I think this is the answer, and I think it would have made sense if they'd called it a "device specific password" instead of an "application specific password".

I've got an asp (dsp?) for my phone (which all the applications that need one on my phone use), another for my iPad, another for each of my laptops, home computers, and my work computer. If I lose (or have stolen) my phone, I can revoke the password it knows - without needing to change any of my other devices.

Using the word "Application" allows everybody (including, I think, google's own security people) to make the incorrect assumption that the "iPhone mail password" is "specific" to mail - and only allows POP and IMAP to work. Instead, what "application" means is not the easily assumed "a piece of software" interpretation, but the "use to which something is put" interpretation. The decision and management of that "use to which a password is put" is not made nor emforced by Google, but is all up to _me_ (or, as it turned out, to any attacker who could lever one out of me).


Right.

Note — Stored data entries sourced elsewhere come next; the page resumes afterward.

Computed values

Compound  Symmetry  Case  experimental value  Functional  Remark  Result
WGe  P-6m2  -  -  PBE  -  density of states within about 0.2 eV of the Fermi level 0.314 states/eV per atom; mean Fermi velocity 4.740 10⁵ m/s; Drude plasma energy (mean over directions) 3.489 eV; Drude plasma energy (in the basal plane) 2.906 eV; Drude plasma energy (along c) 4.431 eV; resistivity times mean free path, ρλ (mean over directions) 21.87 10⁻¹⁶ Ω m²
Ru3Ta2Ti  P4/mmm, No. 123  -  -  r²SCAN+SOC  -  density of states within about 0.2 eV of the Fermi level 0.857 states/eV per atom
L11 NiCu  R-3m  -  -  WC  -  density of states within about 0.2 eV of the Fermi level 0.869 states/eV per atom; mean Fermi velocity 3.443 10⁵ m/s
NiAs-type nickel monoantimonide  -  -  -  PBEsol  -  density of states within about 0.2 eV of the Fermi level 0.513 states/eV per atom; mean Fermi velocity 6.595 10⁵ m/s; shear modulus (Hill average) 56.98 GPa; Young's modulus (Hill average) 149.0 GPa; elastic constant C11 196.0 GPa; elastic constant C12 105.2 GPa
MoVTaP3  P-6, No. 174  -  -  PBEsol  -  density of states within about 0.2 eV of the Fermi level 0.474 states/eV per atom; shear modulus (Hill average) 135.2 GPa; Young's modulus (Hill average) 334.4 GPa; elastic constant C11 314.1 GPa; elastic constant C12 109.8 GPa; elastic constant C13 167.8 GPa
Ge2SiC  P-4m2, No. 115  -1.5% biaxial strain in the (001) plane  -  GFN1-xTB (tight binding)  -  density of states within about 0.2 eV of the Fermi level 0.105 states/eV per atom; energy relative to the unstrained cell 4.240 meV/atom; mean in-plane stress, positive in tension -2.516 GPa
GaAg2Au  P-6m2, No. 187  -  -  LDA  doubtful  density of states within about 0.2 eV of the Fermi level 0.309 states/eV per atom; mean Fermi velocity 8.362 10⁵ m/s
SnInAg  R3m, No. 160  -  -  PBE  -  density of states within about 0.2 eV of the Fermi level 0.440 states/eV per atom; mean Fermi velocity 10.30 10⁵ m/s
Zr3MoN4  P-6m2, No. 187  on the lattice of HfZr3N4  -  LDA  -  density of states within about 0.2 eV of the Fermi level 0.566 states/eV per atom
TiHfC2  P4/nmm, No. 129  -  -  WC  -  density of states within about 0.2 eV of the Fermi level 0.150 states/eV per atom
tetragonal caesium superoxide  -  +3% biaxial strain in the (110) plane, other dimensions held  -  r²SCAN  -  density of states within about 0.2 eV of the Fermi level 2.278 states/eV per atom; mean Fermi velocity 0.814 10⁵ m/s; Drude plasma energy (mean over directions) 1.632 eV; resistivity times mean free path, ρλ (mean over directions) 15.10 10⁻¹⁶ Ω m²; energy relative to the unstrained cell 7.601 meV/atom; mean in-plane stress, positive in tension 1.446 GPa
Mo  Im-3m  -  plasma energy = 7.46 eV (by Drude fit to optical constants); Mo (Im-3m): product of resistivity and mean free path = 7.7 10⁻¹⁶ Ω m² (film, 295 K, by Fuchs' model, Fuchs-Sondheimer fit of resistivity against thickness)  r²SCAN  -  density of states within about 0.2 eV of the Fermi level 0.568 states/eV per atom; mean Fermi velocity 8.330 10⁵ m/s; Drude plasma energy (mean over directions) 8.664 eV; resistivity times mean free path, ρλ (mean over directions) 6.248 10⁻¹⁶ Ω m²
Cu3Al  Pmmm, No. 47  -  -  RPBE  -  density of states within about 0.2 eV of the Fermi level 0.291 states/eV per atom; mean Fermi velocity 10.04 10⁵ m/s
NiRuZrSi2  I-4m2, No. 119  -  -  LAK  -  density of states within about 0.2 eV of the Fermi level 0.420 states/eV per atom
alpha-elemental tin  Fd-3m, No. 227  +2.25% biaxial strain in the (110) plane  -  PBE  -  density of states within about 0.2 eV of the Fermi level 0.088 states/eV per atom
diplatinum silicide  I4/mmm, No. 139  -  -  r²SCAN  -  density of states within about 0.2 eV of the Fermi level 0.236 states/eV per atom; mean Fermi velocity 11.19 10⁵ m/s
InNi3N  Pm-3m, No. 221  -  -  AM05  -  density of states within about 0.2 eV of the Fermi level 0.363 states/eV per atom
3R-calcium disilicide  R-3m, No. 166  -  -  PBE  -  density of states within about 0.2 eV of the Fermi level 0.229 states/eV per atom; mean Fermi velocity 4.037 10⁵ m/s
aluminium  -  +1% uniaxial strain along [001]  unstrained Al (Fm-3m): plasma energy = 15.2 eV (from fit of measured dielectric function to free-electron model, optical), plasma energy = 14.8 eV, plasma energy = 15 eV, product of resistivity and mean free path = 7.6 10⁻¹⁶ Ω m² (single crystal, by Fuchs' model, residual resistivity against thickness)  PBEsol  -  density of states within about 0.2 eV of the Fermi level 0.408 states/eV per atom; mean Fermi velocity 14.33 10⁵ m/s; Drude plasma energy (mean over directions) 12.41 eV; Drude plasma energy (in the basal plane) 12.34 eV; Drude plasma energy (along c) 12.53 eV; resistivity times mean free path, ρλ (mean over directions) 5.059 10⁻¹⁶ Ω m²
Heusler GaNi2Hf  -  -  -  r²SCAN  -  density of states within about 0.2 eV of the Fermi level 0.667 states/eV per atom; mean Fermi velocity 3.729 10⁵ m/s
Ga2PdLi  Fm-3m, No. 225  on the lattice of LiPdAl2  -  LDA  -  density of states within about 0.2 eV of the Fermi level 0.204 states/eV per atom; mean Fermi velocity 11.27 10⁵ m/s
B2 HfRu  Pm-3m  -  -  PBE+SOC  -  density of states within about 0.2 eV of the Fermi level 0.231 states/eV per atom; mean Fermi velocity 6.814 10⁵ m/s
NbTa  P4/nmm, No. 129  -  -  LDA  -  density of states within about 0.2 eV of the Fermi level 1.347 states/eV per atom; mean Fermi velocity 5.205 10⁵ m/s
titanium(III) nitride  -  on the lattice of TiC  unstrained TiN (Fm-3m): plasma energy = 7 eV  PBEsol  -  density of states within about 0.2 eV of the Fermi level 0.442 states/eV per atom; mean Fermi velocity 6.818 10⁵ m/s; Drude plasma energy (mean over directions) 7.503 eV; resistivity times mean free path, ρλ (mean over directions) 6.183 10⁻¹⁶ Ω m²
Heusler LiPd2Ge  Fm-3m  -1% uniaxial strain along [001]  -  PBE+SOC  -  density of states within about 0.2 eV of the Fermi level 0.430 states/eV per atom; mean Fermi velocity 7.347 10⁵ m/s
LaAg  Pm-3m  -  -  rSCAN  -  density of states within about 0.2 eV of the Fermi level 0.884 states/eV per atom; mean Fermi velocity 5.189 10⁵ m/s
B2 ZnAu  Pm-3m, No. 221  +1% uniaxial strain along [111], other dimensions held  -  r²SCAN  -  density of states within about 0.2 eV of the Fermi level 0.224 states/eV per atom; mean Fermi velocity 15.87 10⁵ m/s; Drude plasma energy (mean over directions) 9.715 eV; Drude plasma energy (in the basal plane) 9.701 eV; Drude plasma energy (along c) 9.743 eV; resistivity times mean free path, ρλ (mean over directions) 8.171 10⁻¹⁶ Ω m²
CuNaSi  P6_3/mmc, No. 194  -  -  PBE  -  density of states within about 0.2 eV of the Fermi level 0.556 states/eV per atom
Al3Ag  P4/mmm, No. 123  -  -  LDA  -  density of states within about 0.2 eV of the Fermi level 0.335 states/eV per atom
AlRu2Ti  P4/mmm, No. 123  -  -  PBE  -  density of states within about 0.2 eV of the Fermi level 0.622 states/eV per atom; mean Fermi velocity 4.065 10⁵ m/s
NiAgAl  I4mm  on the lattice of NiCuAl  -  BLYP  -  density of states within about 0.2 eV of the Fermi level 0.390 states/eV per atom; mean Fermi velocity 7.781 10⁵ m/s
Tl3Ca  Pm-3m, No. 221  -  -  PBEsol  -  density of states within about 0.2 eV of the Fermi level 0.543 states/eV per atom; mean Fermi velocity 8.987 10⁵ m/s; shear modulus (Hill average) 16.15 GPa; Young's modulus (Hill average) 42.74 GPa; elastic constant C11 54.37 GPa; elastic constant C12 33.22 GPa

AFAICT, there's nothing inherently "specific" about the password at all, that name is mostly just a "serving suggesion" to the legitimate user (one which the attacker is free to ignore).

So calling it a "device specific password" doesn't make it any more sensible to me. I'd call it an "alternate weakest-link redundant password" to be precise, but Marketing rarely goes with my suggestions. :-)


Google does intentionally make it a little more difficult to do what you are doing by refusing to ever show you the password again once it has been generated. You have to store that "unmemorizable" sixteen letter password somewhere.

The workflow they seem to encourage is that an "application" asks for your password, you open a browser and generate a new ASP, then save it in that app and forget it forever.

By "application" they mean "something that asks for your password." Thunderbird or iChat, not IMAP or XMPP.